Sign And Sight is the online magazine that translates European, and particularly German, intellectual writing into English so that it will be available to all Europeans. The experience is new, but the thinking is not always new or exciting. Consider this article on beauty:
According to ancient Tao wisdom, it is in movement that a person attains beauty, in Tai-Chi for example. The Chinese syllable 'mei' (literally: fat sheep) means beauty. It is used to describe good food, a sense of well-being, a pleasant bodily feeling. And, ironically enough, also the United States (literally: beautiful land). So it is possible to have beauty without burdening it with ideals of physical self-improvement and abstinence. Why not just enjoy life?The argument is not different from ten thousand pieces of multiculturalist inquiry. The West suffers from some pathology, usually caused by capitalism (in this case, the piece attacks both the modelling industry and the competition encouraged by the larger museums). By comparison with the purer cultures, less corrupted by evil capitalism, one can return to the enlightened state of consciousness destroyed by modern society. By comparison, however, "globalization" is rapidly destroying those purer, better states of consciousness by corrupting these innocent societies with the evils of the West:
What Schiller really meant - and what the Chinese believe today - has largely been forgotten: superior intellect, wise politics, expert craftmanship, human prowess. For the Chinese, only what is true and good is also beautiful, says Jullien. Essayist Dave Hickey goes a step further. In his book "The Invisible Dragon", he describes how this "classical" stance is about to be driven out of the Chinese. They too are subject to the influence of academies, museums and universities. As in Europe, these institutions search for beauty in constructs and systems. But the Chinese no more believe in concepts than they do in making sacrifices to achieve an end. Their traditional view of beauty is a celebration of change, eternal circulation and transformation. And according to Hickey, this is precisely the opposite of everything rigid and statutory embodied by institutions.Let us summarize before we rebut. "Classical" Chinese attitudes toward beauty are under attack by the corrupting influence of Western "institutionalism," i.e., universities, academies, museums, etc.

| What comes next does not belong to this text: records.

DFT results

Within rev-vdW-DF2, Mg$_2$YPd$_5$ in I4/mmm, No. 139 is found to have a N(E) within ~0.4 eV of E$_F$ of 0.337 states/eV per atom.

Fe-site Cr (Cr$_{Fe}$) (8-fold site) in Fe$_5$Al$_6$ in C2/m, No. 12 (1 in 15) was studied in vdW-DF2, where its N(E) within ~0.4 eV of E$_F$ equals 0.976 states/eV per atom, its spin polarisation in the vicinity of the Fermi level equals -33.33 %, its total spin magnetic moment of the cell equals 10.9 μB and its largest local magnetic moment (spin contribution) equals 2.429 μB.

Sn-site Mo (Mo$_{Sn}$) in fluorite-type PtSn$_2$ (1 in 16) was studied in DFT-r2SCAN, where its N(E) within ~0.4 eV of E$_F$ equals 0.364 states/eV per atom, its spin polarisation in the vicinity of the Fermi level equals 10.35 %, its total spin magnetic moment of the cell equals 1.729 μB and its largest local magnetic moment (spin contribution) equals 1.674 μB.

Within AM05, Ti$_8$Nb$_2$C$_7$N in Cc, No. 9 (far pair) is found to have a N(E) within ~0.4 eV of E$_F$ of 0.385 states/eV per atom.

Al substituting for In (next to 4 S) in In6Se3S5 in R3m (1 in 12) was studied in DFT-PBEsol, where its N(E) within ~0.4 eV of E$_F$ equals 0.236 states/eV per atom.

Within MS-B86bl, YCuSi in Pmmm, No. 47 is found to have a N(E) within ~0.4 eV of E$_F$ of 0.453 states/eV per atom.

Within DFT-r2SCAN, Au6Ag5Ge in Immm is found to have a N(E) within ~0.4 eV of E$_F$ of 0.292 states/eV per atom.

Within DFT-HSE06, NbAl$_2$W$_{12}$ in I4/m, No. 87 is found to have a N(E) within ~0.4 eV of E$_F$ of 0.356 states/eV per atom and a formation energy referenced to the I4/m phases of AlW$_4$ and NbW$_4$ of 16.00 meV per atom.

Within GAM, TaWS$_4$ in R3m, No. 160 is found to have a N(E) within ~0.4 eV of E$_F$ of 0.342 states/eV per atom.

A neutral Pt vacancy defect (Vac$_{Pt}$) in PtInF$_6$ in P$\bar{1}$, No. 2 (32-atom cell) was studied in r2SCAN+D3(BJ), where its N(E) within ~0.4 eV of E$_F$ equals 0.000 states/eV per atom.

Zr-site Hf (Hf$_{Zr}$) (8-fold site) in Zr$_4$MnRh$_3$ in P4/mmm, No. 123 (1 in 16) was studied in vdW-DF-C09, where its N(E) within ~0.4 eV of E$_F$ equals 0.788 states/eV per atom.

Within r2SCAN+SOC, Sc-site Ta (Ta$_{Sc}$) in ScPdIn$_5$ in P4/mmm, No. 123 (1 in 4) is found to have a N(E) within ~0.4 eV of E$_F$ of 0.415 states/eV per atom.

Within DFT-PBEsol, a neutral Zr vacancy defect (Vac$_{Zr}$) (site 1 of 4) in Zr$_7$C$_3$N$_4$ in C2/m, No. 12 (42-atom cell) is found to have a N(E) within ~0.4 eV of E$_F$ of 0.240 states/eV per atom.

Within DFT-PBEsol, Nb$_2$Au in P4/nmm, No. 129 is found to have a N(E) within ~0.4 eV of E$_F$ of 0.815 states/eV per atom.

Co$_2$PtNi$_8$ in C2/m, No. 12 was studied in DFT-HSE06 (remark: doubtful: the cells may be in different spin or electronic states, so their differences needn't come from the stated change), where its N(E) within ~0.4 eV of E$_F$ equals 0.366 states/eV per atom, its spin polarisation in the vicinity of the Fermi level equals -42.87 % and its largest local magnetic moment (spin contribution) equals 2.146 μB.

Mo substituting for In in PdIn in Pm-3m (1 in 16) was studied in DFT-PBEsol, where its N(E) within ~0.4 eV of E$_F$ equals 0.424 states/eV per atom, its spin polarisation in the vicinity of the Fermi level equals -2.91 %, its total spin magnetic moment of the cell equals 2.937 μB and its largest local magnetic moment (spin contribution) equals 1.963 μB.

Within DFT-r2SCAN, Sn$_4$Cd$_2$Te$_5$S in Cmmm, No. 65 is found to have a N(E) within ~0.4 eV of E$_F$ of 0.154 states/eV per atom.

Within BLYP, Au$_3$Zn$_8$ in C2/m, No. 12 is found to have a N(E) within ~0.4 eV of E$_F$ of 0.236 states/eV per atom.

Within DFT-PBEsol, Hf$_2$Fe$_3$Pt in P6$_3$/mmc, No. 194 (remark: doubtful) is found to have a N(E) within ~0.4 eV of E$_F$ of 0.962 states/eV per atom and a largest local magnetic moment (spin contribution) of 1.566 μB.

Within DFT-PBEsol, a neutral H interstitial in V2Pd in Fd-3m (24-atom cell) is found to have a N(E) within ~0.4 eV of E$_F$ of 0.911 states/eV per atom.

Mg$_7$TiH$_{16}$ in Fm$\bar{3}$m, No. 225 was studied in mBEEF, where its N(E) within ~0.4 eV of E$_F$ equals 0.033 states/eV per atom and its largest local magnetic moment (spin contribution) equals 1.269 μB.

Sr-site Y (Y$_{Sr}$) in infinite-layer SrCuO$_2$ (1 in 8) was studied in BEEF-vdW, where its N(E) within ~0.4 eV of E$_F$ equals 0.175 states/eV per atom.

Within DFT-r2SCAN, V substituting for Mo in Ta3MoAsP3 in Amm2 (16.7% V) is found to have a N(E) within ~0.4 eV of E$_F$ of 0.311 states/eV per atom.

A neutral Rh vacancy defect (Vac$_{Rh}$) in Hf$_2$TiRh$_2$NiAl$_3$ in Amm2, No. 38 (27-atom cell) was studied in DFT-r2SCAN, where its N(E) within ~0.4 eV of E$_F$ equals 0.534 states/eV per atom.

Those attitudes, far healthier than our own, hold that only "superior intellect, wise politics, expert craftsmanship, human prowess" are beautiful, things that are "true and good." But this is being lost, lost, as Western influence and globalization destroy the ancient Chinese wisdoms.
But this culture of the transformative is in retreat, and it is disappearing faster than people are aware of. As Chinese choreographer Jin Xing puts it: "Chinese bodies look weak in comparison with beautiful African bodies. And the Chinese don't have the overriding sense of envy and justice that makes bodies hard and people rich in the West."
Now to rebut.
1) Institutionalism is not new to China. Far from it. Modern Western culture, however, driven by "institutionalism," does not approach the Chinese love for the corporate and social construct. There is no institution in the West like the Chinese Communist Party, and the CCP embraces all aspects of life.
2) It is not true that the Chinese embrace only "what is true and good." In fact, the Chinese relationship to truth is this: social harmony is more important than truth. The truth is always to be avoided when it would create social discord. This, in personal relationships as in State affairs, is considered polite and proper, and is why I could never find out just when my next paycheck was coming when I lived there.
3) As for the beauty of "human prowess" and "excellent craftsmanship," academics are referred to the practice of foot-binding. "Fat sheep," indeed: both plump and helpless.
As always, I'll make my home and take my stand in the West.